A report which claims that Government can meet its 2020 carbon emission targets more cost effectively by ignoring renewable technologies and instead installing just nuclear and gas-fired power stations has come under heavy criticism from the renewable industry and Government.
The report, by AF consult, claims to “look at the lowest cost way of getting to the targets the UK has accepted for reducing its greenhouse gas emissions.” The paper modelled three separate policy scenarios and estimated the associated costs of each scenario in meeting targets.
Scenario one modelled the least cost way of meeting electricity demand without policy demand. AF predicts that such a scenario would incur total generation costs of £780 billion at 5.8p/kWh.
Scenario two modelled the cheapest method of meeting electricity demand whilst hitting carbon reduction targets. AF suggests that the cheapest method of meeting the UK’s carbon emission targets would be a combination of nuclear and gas at a total cost of £960 million at 7.2p/kWh.
Scenario three was identical to scenario two, but added the additional requirement of meeting renewable electricity generation targets. AF predicts that adding renewables into the mix would increase total generation costs by 15 percent, to £1,100 billion, at a cost of 8.4p/kWh.
The report concludes that the introduction of renewable targets and emissions will add around 40 percent extra overall costs compared to no targets at all.
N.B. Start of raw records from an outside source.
Computed values

Crystal; Symmetry; System; Theory; Remark; Result
Pt2Te3; No. 12; Bi_Pt (next to 6 Te), 1 of 12 replaced; GGA-PBEsol; -; density of states N(E) averaged over approximately EF ± 0.4 eV 0.407 states/eV per atom
ordered In0.5Ga0.5BAs2(0 1 0); No. 1; 7.4 Å thick film; r²SCAN; -; ionization energy 5.20 eV
CaLaInSn; No. 216; -; AM05; -; density of states N(E) averaged over approximately EF ± 0.4 eV 0.699 states/eV per atom
ordered Sn0.2Ge0.8S0.2Se0.8; No. 160; Pb_Sn, 1 of 4 replaced; HSE; doubtful: the k-points may have missed a band edge, or a crossing of bands; "calculated largest eigenvalue gap in the neighborhood of the Fermi level 0.624 eV; calculated E_LUMO − E_HOMO 0.624 eV"
NaLiTe; No. 62; Br_Te, 1 of 8 replaced; r2SCANh; -; "calculated largest eigenvalue gap in the neighborhood of the Fermi level 2.764 eV; calculated E_LUMO − E_HOMO 0.000 eV"
Zr2Ag3(1 0 0); No. 129; 3.5 Å thick film; HSE; -; calculated VBM–CBM gap 0.00 eV
V5Cu; Cmmm; (010) surface, 12.0 Å film; r2SCAN+rVV10; -; density of states N(E) averaged over approximately EF ± 0.2 eV 1.484 states/eV per atom
Zr5Zn4Ga; No. 123; -; SG4; doubtful: it includes the strain energy of another functional's geometry; formation energy per atom -0.34 eV atom⁻¹
Mg3Cd3Se4Te2; No. 156; Bi_Te (next to 4 Cd), 1 of 8 replaced; r²SCAN; -; substitution energy E_sub 1.91 eV
Hf2ZrC2; R-3m; -; rev-vdW-DF2; -; density of states N(E) averaged over approximately EF ± 0.4 eV 0.471 states/eV per atom
InGa5Sb6; No. 3; Si_Sb (next to 3 Ga and 1 In), 1 of 12 replaced; GGA-PBEsol; -; calculated E_LUMO − E_HOMO 0.000 eV
ordered Sn0.5Ge0.5; No. 8; neutral V_Ge (next to 1 Ge and 3 Sn), 36 atoms per supercell; r²SCAN; -; density of states N(E) averaged over approximately EF ± 0.4 eV 0.211 states/eV per atom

REA Chief Executive Gaynor Hartnell hit back at the report, stating: “It is not just a question of finding the cheapest way to save carbon. A secure energy future is one where the fuels don’t run out, and nor do the places to store their waste. Do we really want to remain tied to unstable political regimes, or to the end of a pipeline which is tapped into by lots of energy-hungry economies before it reaches us? Renewable energy solves these problems, and brings many other advantages.”
Hartnell continued: “We have an ambitious renewable energy target for good reason. The challenge to Government is to achieve it cost-effectively. This means clear policy intent, backed up by stable policies to deliver. Government needs to stand behind the targets it recently endorsed and widen its focus to encompass renewables at the cheaper end of the spectrum.”
The study was originally developed in conjunction with consultancy KPMG, but a leaked press release which was used as the basis for a number of articles criticising renewable technologies led to intense pressure from green bodies and as a result KPMG decided to scrap publishing the report.
A spokeswoman for the Department of Energy and Climate Change derided the findings as “near pointless” due to the report’s flawed assumptions. DECC continued: “AF aren’t planning for enough generation capacity, they are putting all our eggs into just two energy technologies and they are keeping their fingers crossed that gas prices come good.
“If this sort of short-sighted analysis informed our policies we’d not meet our carbon emission targets and keep the lights on, and the consumer would certainly be worse off.
DECC concluded: “The bargain basement is not the place to look for a responsible long term energy strategy.”